Why is my VPS memory usage always so high? Print

  • 2

Problem Description

  • My VPS nearly always shows close to (or at) 100% memory usage. Is this a problem?
  • How do I know when to increase my server's memory?
  • How do I lower my memory usage?
Operating System Caching: The apparent high memory usage typically comes from caching. Much like with Windows 7 and newer, the Operating System (OS) caches whatever it can in memory to make frequently repeated requests super-fast. As such, a simple memory query, like the one used to display memory usage in our Client Centre, will show most of your memory in use. By using the right utilities you can see how much of that memory is actually just caching and what the real (often called wired or active) memory usage is like.

Problem Resolution

How to view real memory usage without the cache: If you're using the Plesk control panel, open it up and it will show you the real memory usage value. Similarly, the command line utility called htop will show you the full breakdown of active vs. cached memory in a nice visual display. You may use the HTML 5 serial console button in the Client Centre to login via shell or use your favourite terminal app. If simply running 'htop' doesn't work, you'll probably need to install htop, click here to learn how.

How to know when you must increase memory: if your total memory usage including cache is always at 100% AND your Swap is consistently at 70% usage or higher, that's usually when it's time to increase memory. Another even more reliable indicator is to monitor the Linux Out Of Memory manager to see if it's killed anything recently in order to free up space. This process, frequently just called OOM, ensures the entire system doesn't crash by killing processes using the largest amount of memory. You can run the following command via Shell/SSH to see if this has happened recently:

grep OOM /var/log/messages

If you get any output from this, it will be indicating what processes were killed and when. In the event OOM killed anything, you should probably add more memory to prevent future killings.

Optimizing or Lowering PHP Memory Usage

If you're seeing a large number of php-cgi processes or php-fpm processes at the top of your memory usage report in htop or the Plesk process manager, then that website there's a website is allowed to use a large number of PHP processes.

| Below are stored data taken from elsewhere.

| r (Å) | X-rays | neutrons |
| --- | --- | --- |
| 1.20 | −0.93 | −0.93 |
| 1.30 | −1.01 | −1.01 |
| 1.40 | −1.08 | −1.08 |
| 1.50 | −1.16 | −1.16 |
| 1.60 | −1.24 | −1.24 |
| 1.70 | −1.32 | −1.32 |
| 1.80 | −1.39 | −1.39 |
| 1.90 | −1.47 | −1.47 |
| 2.00 | −1.55 | −1.55 |
| 2.10 | −1.63 | −1.63 |
| 2.20 | −1.70 | −1.70 |
| 2.30 | −1.56 | −1.64 |
| 2.40 | −0.14 | −0.76 |
| 2.50 | 2.61 | 1.23 |
| 2.60 | 4.42 | 3.62 |
| 2.70 | 5.19 | 5.41 |
| 2.80 | 4.25 | 4.80 |
| 2.90 | 2.01 | 2.48 |
| 3.00 | 0.17 | 0.53 |
| 3.10 | −0.53 | −0.18 |
| 3.20 | −0.76 | −0.40 |
| 3.30 | −1.07 | −0.75 |
| 3.40 | −1.32 | −1.04 |
| 3.50 | −1.45 | −1.18 |
| 3.60 | −1.69 | −1.45 |
| 3.70 | −2.03 | −1.85 |
| 3.80 | −2.30 | −2.17 |
| 3.90 | −2.42 | −2.32 |
| 4.00 | −2.13 | −2.06 |
| 4.10 | −0.93 | −0.89 |
| 4.20 | 1.32 | 1.24 |
| 4.30 | 3.59 | 3.21 |
| 4.40 | 4.21 | 3.59 |
| 4.50 | 2.89 | 2.29 |
| 4.60 | 0.84 | 0.43 |
| 4.70 | −0.72 | −0.82 |
| 4.80 | −1.25 | −1.17 |
| 4.90 | −0.88 | −0.93 |
| 5.00 | −0.34 | −0.59 |
| 5.10 | −0.27 | −0.41 |
| 5.20 | −0.35 | −0.19 |
| 5.30 | −0.28 | 0.15 |
| 5.40 | −0.15 | 0.30 |
| 5.50 | −0.04 | 0.22 |
| 5.60 | 0.10 | 0.12 |
| 5.70 | 0.21 | 0.08 |
| 5.80 | 0.03 | −0.14 |
| 5.90 | −0.60 | −0.73 |
| 6.00 | −1.43 | −1.42 |
| 6.10 | −1.90 | −1.76 |
| 6.20 | −1.90 | −1.71 |
| 6.30 | −1.74 | −1.52 |
| 6.40 | −0.89 | −0.64 |
| 6.50 | 1.52 | 1.68 |
| 6.60 | 4.49 | 4.48 |
| 6.70 | 5.77 | 5.61 |
| 6.80 | 4.73 | 4.49 |
| 6.90 | 2.47 | 2.26 |
| 7.00 | −0.16 | −0.18 |
| 7.10 | −2.27 | −2.14 |
| 7.20 | −3.13 | −3.05 |
| 7.30 | −2.76 | −2.92 |
| 7.40 | −1.84 | −2.30 |
| 7.50 | −1.17 | −1.77 |
| 7.60 | −1.03 | −1.48 |
| 7.70 | −1.10 | −1.23 |
| 7.80 | −0.95 | −0.74 |
| 7.90 | −0.48 | −0.07 |
| 8.00 | −0.16 | 0.34 |

The reduced pair distribution function of F1 at 20 and 300 K, weighted for X-rays and for neutrons. The peaks' widths come from harmonic vibration alone, with no instrument's blur.

#### Kinetic energies and isotopes

An atom's kinetic energy K is half of its share of every mode's energy, and its mean force constant is its mass times its mean square angular frequency. K exceeds the classical 3kT/2 by an amount that, when hot, goes as the force constant over the mass, so among one element's sites the stiffest draws the heavy isotopes most. Modes too soft to count elsewhere are given their classical energy here. For a nominal isotope one unit heavier than the element's mean mass m, whether or not it has one, ln β = (K/kT − 3/2)/(m + 1), to first order in the mass. For the first site below at 300 K that is (41.631/25.852 − 1.5)/(58.93 + 1) = 1.84×10⁻³. Between two phases at equilibrium the difference of their 1000 ln β is the vibrational part of the fractionation, per thousand. In the heaviest elements the nucleus's size matters more.

| Element | Atoms | Nearest neighbour (Å) | K at 20 K (meV) | K at 300 K | K at 600 K | Force constant (N/m) | 1000 ln β at 300 K | At 600 K |
| --- | --- | --- | --- | --- | --- | --- | --- | --- |
| Co | 1 | 2.528 | 17.816 | 41.631 | 79.001 | 136 | 1.84 | 0.47 |
| Zn | 2 | 2.464 | 11.763 | 40.246 | 78.298 | 77 | 0.86 | 0.22 |
| Zn | 1 | 2.464 | 13.157 | 40.481 | 78.416 | 90 | 0.99 | 0.25 |
| Ga | 8 | 2.532 | 11.318 | 40.014 | 78.178 | 69 | 0.68 | 0.17 |

### Limits

As a test, six supercells were drawn from the harmonic phonons' own distribution of displacements, with zero-point motion. This is the rms force that the harmonic constants miss in them, as a share of the whole, at the first of 100, 300 and 600 K where it passes 40%. A large share need not shift an element's mean frequency much.

| T (K) | All atoms of F1 | Co | Zn | Ga |
| --- | --- | --- | --- | --- |
| 600 | 47% | 39% | 46% | 48% |

The motion is harmonic, so the peaks are symmetric. These values have no error bar of their own. In F1 47% of the rms force at 600 K isn't harmonic, so its values at that temperature and above are rough.

| Wavelength (nm) | Index | Group index | Dispersion (fs²/mm) |
| --- | --- | --- | --- |
| 405 | 2.249 | 2.723 | 1445 |
| 486 | 2.183 | 2.457 | 893 |
| 589 | 2.142 | 2.307 | 603 |
| 656 | 2.127 | 2.254 | 500 |
| 1064 | 2.090 | 2.133 | 253 |
| 1550 | 2.079 | 2.098 | 163 |
| 2500 | 2.073 | 2.080 | 98 |

#### Error bars

Each value was found again from the coarser mesh's spectrum, and with the gap raised by its own error bar. Its error bar is the root of the sum of the two changes' squares. That covers the sampling of the Brillouin zone alone, and not along a₃, where both meshes have the same count. The last column has each value with r²SCAN+rVV10+U's own gap, and so shows how much it hangs on the functional. Neither covers excitons, local fields or the lattice's motion.

|  | Finer mesh | Coarser mesh | Gap raised by its error bar | ± | With no shift |
| --- | --- | --- | --- | --- | --- |
| Mean electronic permittivity after the shift | 4.281 | 4.289 | 4.275 | 0.010 | 4.611 |
| Least principal permittivity | 4.172 | 4.205 | 4.167 | 0.033 | 4.487 |
| Greatest principal permittivity | 4.350 | 4.345 | 4.345 | 0.008 | 4.690 |
| Mean index at 589 nm | 2.1423 | 2.1446 | 2.1406 | 0.0029 | 2.2529 |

Each of those are loaded into memory, and it's possible they could be reduced to improve memory usage. But keep in mind that you've always got *some* function of CPU to memory. It generally works like this when a site gets, say 10, requests at once: either

a) You've got a domain set to have 15 PHP processes loaded into memory at once so that it can handle 15 simultaneous requests with minimal impact on CPU because no processes need to be loaded, or
b) You've got a domain set to have 0 processes loaded into memory at once and it dynamically loads them as the requests come in (ondemand mode). This will therefore require more CPU to load every process for every request that comes in, but it also means that your average memory usage is lower

Since memory is cheaper than CPU power AND the higher memory option typically results in faster websites (no required time to load a process before responding to it), we typically recommend using more memory when possible. That said, if you really wanted to keep memory usage down, you could always use ondemand mode and limit the max number of processes the site can use to be well within your current memory limits.